The entire western side seemed very desert like in some areas and other times it reminded me of Southern California. A beautiful thorny thistle.
These agave plants we saw on our hike up to the temple spoke to me like something out of a Dr Suess book… or giant asparagus. (For size comparison, those were probably about twice the height of me)
Random puppy taking a nap
Ah there she is, one of the best preserved Doric temples in the ancient Mediterranean. To be fair, construction was never completed on this temple even in ancient times as the inner alter and roof were never there to start, they aren’t actually missing right?
Posing for scale
Fun fact – right before I took this picture, I have another ‘selfie’ shot of us where my face looks like I’m saying “ouch” as I watched a little boy totally bite it on the rocky pathway.
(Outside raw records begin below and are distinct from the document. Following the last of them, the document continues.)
First-principles data

When Bi8BeIr7O32 (bismuth beryllium iridium oxide) (space group #1) is calculated with r2SCANh (remark: the magnetic order is undecided), the magnetization M is 0.02 μB/atom.
We ran r2SCAN+rVV10 on InTeS2 (space group R-3m) and found that its bulk modulus is 65 GPa.
When the SmThPo6(001) surface (space group #38) is calculated with r2SCAN+D4, the surface energy per unit area is 0.15 J/m2.
We ran PBEsol on Hf2CN (space group #166) and found that its modulus of rigidity (G) is 198 GPa and its Young's modulus of elasticity is 476 GPa.
When the intermetallic Ir3Sn4(201) surface (space group #62) is calculated with PBEsol, the workfunction is 4.46 eV.
When Sn3GeO8 (space group #71) is calculated with r2SCAN, the calculated E_g is 1.72 eV.
We ran r2SCAN on intermetallic Co3Sn4 (space group #12) and found that its maximum local magnetic moment is 1.56 μB, its magnetization is 0.00 T, its absolute DOS spin polarization at E_F is 0.00 % and its magnetic energy difference ΔE = E_other − E_FM (lowest-energy other order) is -17 meV per magnetic atom.
When the (212) facet of TaV3C (tantalum vanadium carbide) (space group #62) is calculated with r2SCAN, the workfunction is 4.41 eV.
We ran r2SCAN on AgTiF6 (silver titanium fluoride) (space group #2) and found that its bulk modulus is 20 GPa.
When the Zr3AsTe3(001) surface (space group #11) is calculated with RPBE, the DFT-RPBE adsorption energy E_ads of H is 0.47 eV.
When SrSi2O5 (space group Cmce) is calculated with r2SCAN, the energy above the convex hull of competing phases is 117 meV per atom.
We ran r2SCAN+rVV10 on half-Heusler TiNiSb and found that its magnetization M is 0.00 μB/atom.
When an O interstitial defect (O_i) in RbFe2P2 (rubidium iron phosphide) (space group #139) is calculated with r2SCAN, the binding energy of a single interstitial O atom is 2.80 eV, the ΔV on adding one O atom is 5.4 Å3 and the net spin moment change of the simulation cell after inserting one oxygen atom is 0.00 μB.
We ran r2SCAN on rock-salt zinc oxide (space group #225) (remark: without LO-TO splitting) and found that its highest optical phonon frequency at Γ is 240 1/cm. Experiment gives ZnO (P63mc) a highest zone-centre phonon of 552 cm⁻¹ (the silent B1 mode, at 10 K, by inelastic neutron scattering, on a single crystal).
We ran r2SCAN+rVV10 on the (11-24) facet of LiBaSb (lithium barium antimonide) (space group #194) and found that its surface energy per unit area is 0.69 J/m2.
When the (01-18) surface of GaGeO2 (space group R-3m) is calculated with r2SCAN, the workfunction is 4.82 eV.
We ran r2SCAN+rVV10 on the GeSeS(010) surface (space group #24) and found that its surface energy per unit area is 0.61 J/m2.
When the (10-10) surface of D019 Fe3Ga (space group P63/mmc) is calculated with r2SCAN, the H adsorption energy (r2SCAN) is -0.76 eV, the S adsorption energy (r2SCAN) is -1.94 eV and the r2SCAN adsorption energy of H relative to that of S is 1.18 eV.
We ran r2SCANh on In24Al7BN32 (space group P1) and found that its calculated E_g is 1.23 eV.
When the intermetallic Pt2ZnAl(221) surface (space group #225) is calculated with r2SCAN, the surface energy per unit area is 1.37 J/m2.
We ran r2SCAN, against HSE06's band edges on Cu on Be's site in Be2GeSiN4 (space group I-4) and found that its donor level below the CBM is 3.76 eV, its Cu defect level depth (deepest level) is 2.25 eV and its acceptor charge transition level referenced to the VBM is 2.47 eV.
When MgZn11Mo12O48 (magnesium zinc molybdenum oxide) (space group #5) is calculated with r2SCANh, the calculated E_g is 3.44 eV.
When the C40 tantalum disilicide(0001) surface (space group #181) is calculated with r2SCAN, the workfunction is 4.21 eV. Experiment gives TaSi2 (P6222) a work function of 4.71 eV (298 K).
We ran RPBE on the Ti4C3N(01-18) surface (space group #166) (remark: on (01−18), next to C and Ti) and found that its RPBE energy barrier for dissociative chemisorption of N2(g) is 2.33 eV, its final-state energy E_FS for N2 dissociation (adjacent fragments, RPBE) is 0.40 eV and its RPBE energy of the N2 dissociation transition state relative to the gas-phase molecule and clean surface is 2.33 eV.
We ran r2SCANh on Ti2SnO6 (titanium tin oxide) (space group #162) and found that its calculated E_g is 3.29 eV.
When the Cs2GeSe3(11-2) surface (space group #12) is calculated with r2SCAN+rVV10, the surface energy per unit area is 0.27 J/m2.
We ran r2SCAN on Ca3Au4In7 (space group C2/m) and found that its E_form is -0.58 eV atom⁻¹.
When the (103) facet of Ba2V2O5 (barium vanadium oxide) (space group #123) is calculated with r2SCAN, the surface energy per unit area is 0.74 J/m2.
When the intermetallic Ni5GaAl2(114) surface (space group #139) (spin polarization neglected) is calculated with r2SCAN, the workfunction is 4.88 eV.
We ran r2SCAN on CuCdGaS3 (space group I-42d) and found that its E_form is -0.72 eV atom⁻¹.
When BaMg24Zn7S32 (barium magnesium zinc sulfide) (space group #215) is calculated with r2SCANh, the calculated E_g is 4.05 eV.
We ran r2SCAN, for its lowest face on YZr4N5 (space group I4/m) and found that its γ_s is 1.45 J/m2 and its work function Φ is 1.91 eV.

Hg4SSe3 (Pmmm, #47) by DFT-PBEsol (remark: doubtful) → density of states within about 0.2 eV of the Fermi level 0.448 states/eV per atom
Tl2MgS4 (R-3m, #166), same cell size and shape as MgTl2Se4 by r2SCAN+D3(BJ) → lowest optical phonon at the zone centre (negative if imaginary) 19.02 cm⁻¹
Sb2S2Se (R-3m, #166), under an applied pressure of 3 GPa by DFT (LDA) (remark: without LO-TO splitting) → highest zone-center phonon frequency 289 cm-1
Pt (I4/mmm, #139) by TPSS → density of states within about 0.2 eV of the Fermi level 1.145 states/eV per atom, mean Fermi velocity 6.414 10⁵ m/s
Pb5GeSe6 (C2/m, #12) by mBEEF (remark: doubtful: it includes the strain energy of another functional's geometry) → formation energy -0.44 eV/atom
BiInSe2 (R3m, #160) by PBE0 → theoretical smallest direct gap 1.355 eV
r-BN (R3m), +1.5% biaxial strain in the (0001) plane, other dimensions held by DD-RSH-CAM → theoretical band gap 6.33 eV; vs experiment: unstrained BN (3-layer polytype, R3m): optical gap = 5.95 eV (8 K, micro-photoluminescence)
Al3Ga3InSb7 (R3m, #160) by DFT-r2SCAN (remark: doubtful: the gap is so narrow that the bands may be inverted) → mean electron effective mass 0.04 m_e
PbCdTeO6 (P312, #149) by DFT-HSE06 → theoretical band gap 2.28 eV
NbRb2SeBr4Cl (I4mm, #107) by DD-RSH-CAM → theoretical band gap 3.30 eV
NiIrFeNb (P2/m, #10) by DFT-PBEsol → net magnetic moment 0.40 μB/atom
PtFe (P4/mmm, #123), same cell size and shape as TaPt by r2SCAN-L → density of states within about 0.2 eV of the Fermi level 0.771 states/eV per atom, mean Fermi velocity 4.643 10⁵ m/s, spin polarisation near the Fermi level -52.46 %, largest spin moment on one atom 3.216 μB; vs experiment: PtFe (P4/mmm): ordered moment = 2.8 μB (for Fe, by neutron diffraction, on a bulk sample)
Ag2CuSnS4 (Fmm2) by DFT-PBEsol → transverse speed of sound in a polycrystal 1.859 km/s, elastic Debye temperature 225.2 K
LiHBrI (Pm) by DFT-r2SCAN → mean electron effective mass 0.37 m_e
Ga3PAs2 (P3m1, #156), +0.5% [0001] uniaxial strain by DFT-PBEsol → theoretical band gap 0.72 eV
Al3Fe2Mn (P4/mmm, #123), under an applied pressure of 12 GPa by rev-vdW-DF2 → theoretical band gap 0.00 eV
GaCoMn (I4mm, #107) by DFT-r2SCAN → formation energy -0.28 eV/atom
AuRu2Y3 (P4/mmm, #123) by DFT-r2SCAN (remark: doubtful) → Drude plasma energy (in the basal plane) 3.854 eV, resistivity times mean free path, ρλ (mean over directions) 13.97 10⁻¹⁶ Ω m², resistivity times mean free path, ρλ (in the basal plane) 21.00 10⁻¹⁶ Ω m²
Ni3ZnY2 (R-3m, #166) by DFT-PBEsol → lattice constant a 5.175 Å, lattice constant c 12.07 Å, density 7.462 g/cm³, mean distance to the nearest neighbour 2.645 Å
NaLiSe2 (P-6m2) by BEEF-vdW → formation energy -0.86 eV/atom
Au2S (Pn-3m, #224), -0.8% [111] uniaxial strain by DFT-r2SCAN → energy relative to the unstrained cell 0.088 meV/atom, uniaxial stress, positive in tension -0.141 GPa
InFe2Ge (Fm-3m, #225) by SevenNet-0 (machine-learned potential) (remark: not the ground state) → formation energy 0.16 eV/atom
Li3NbO4 (I4/mmm), +1.5% biaxial strain in the (110) plane by TM → volume 9.0 Å³/atom; vs experiment: unstrained Li3NbO4 (C2/m): volume = 9.39 Å³/atom (20 K, diffraction)
FeB (Cmcm), +6.75% shear strain between [100] and [001] by DFT-HSE06 (remark: doubtful: the cells may be in different spin or electronic states, so their differences needn't come from the stated change) → net magnetic moment 1.39 μB/atom; vs experiment: unstrained FeB (FeB type, Pnma): saturation moment per atom = 0.56 μB (bulk magnetic measurements)
AgBaF6 (R-3m, #166) by DFT-PBEsol → formation energy -2.04 eV/atom
MgCaBa (I4mm, #107) by DFT-PBEsol → formation energy -0.04 eV/atom
Ga4InAsN3Sb (Cm, #8) by DFT-PBEsol → volume 16.7 Å³/atom
Ga2HgSe2 (R-3m, #166) by DFT-PBEsol (remark: doubtful: it relaxed to a cell whose proportions differ from the given one's by over 8%) → bulk modulus 21 GPa
Al3RuNb2 (P63/mmc, #194) by DFT-r2SCAN → phonon-limited resistivity at 300 K 46.6 μΩ cm
SnZn2Te3Se (Cm, #8) by DFT-HSE06 → volume 30.9 Å³/atom
VNbC (Cmmm, #65) by r2SCAN+SOC → density of states within about 0.2 eV of the Fermi level 0.594 states/eV per atom
TiZnO3 (Cmc21, #36), under uniaxial strain of +3% in the [010] direction, other dimensions fixed by DFT-r2SCAN → mean distance to the nearest neighbour 1.896 Å, shortest distance from O to its first shell of neighbours 1.848 Å, longest distance from O to its first shell of neighbours 2.203 Å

After sufficient baking in the hot Sicilian sun we jumped back in the van over to the Trapani salt flats to take a tour and eat some of the most delicious bread dip and olives.
Salt used to be a very expensive and precious commodity before modern times. In fact, that is where the term salary came from as soldiers used to be paid in salt. It was highly regulated in ancient times which is why it was used like a trading currency. Salt has many uses, one of the most important before refrigeration was food preservative, and also, it was yummy
Our museum guide was one of the sons that inherited the family business. Since there were 2 children, he took the museum to run and his sister the restaurant. They still produce salt as a family but salt just doesn’t pay what it used to. Here he is demonstrating the song they used to count the buckets of salt.
He informed us just how much hard work was involved in salt production. They still use a centuries old method of moving salt water through stages for evaporation and purification. Once the salt was ready to harvest (which of course was the hottest months of the year – remember natural sun evaporation) men would work nonstop actually running 22-33 kg buckets up the salt hill so they had enough momentum to make it to the top to dump the haul. Below were the many different machines used (successfully or not) to refine the salt for consumption.
A view from the top of the building over looking the very flat flats. Obviously this area of the island doesn’t get much rain or else they would be screwed for the season (of drying out the salt) so I’m assuming by mid July and August this place is on fire.
Old windmill used to turn gears… actually I can’t remember if it was to push water through the stages or grind the salt. Either way it was important to their way of life.
Last stop of the day was the hilltop town in the clouds – Erice (Er-ee-che) This town has 60, yes 60, churches, and I visited 0 of them. I’ll give it to this town, it had that quaint feel of San Gimignano but perhaps 20 years later when all the tourism has left.
The views were the best of the day, and it’s famous for that marzipan/almond paste I was talking about earlier. We were able to find a specific easter decoration for John’s mom by sheer luck. (John’s not really the stay puft marshmallow man, my lens does that to people)
We watched the man in this shop hand paint this pottery, and I wish I had room in my suitcase to bring some home. Maybe it was a good thing I didn’t 😉
Another stereotypical Sicilian thing, hand painted tiles.
Last random sleepy dog of the day. It was time for the long ride back into the city before we were to head out to eastern Sicily the next day for some family bonding time.
When we got back to the B & B, we only wanted a quick and easy meal so we could turn in for the night. We somehow managed to find a pizza joint that served American food. My mom was super happy to have fries & wings and not pasta for dinner. John and I were just thankful to eat, shower and pass out quickly. Big day tomorrow.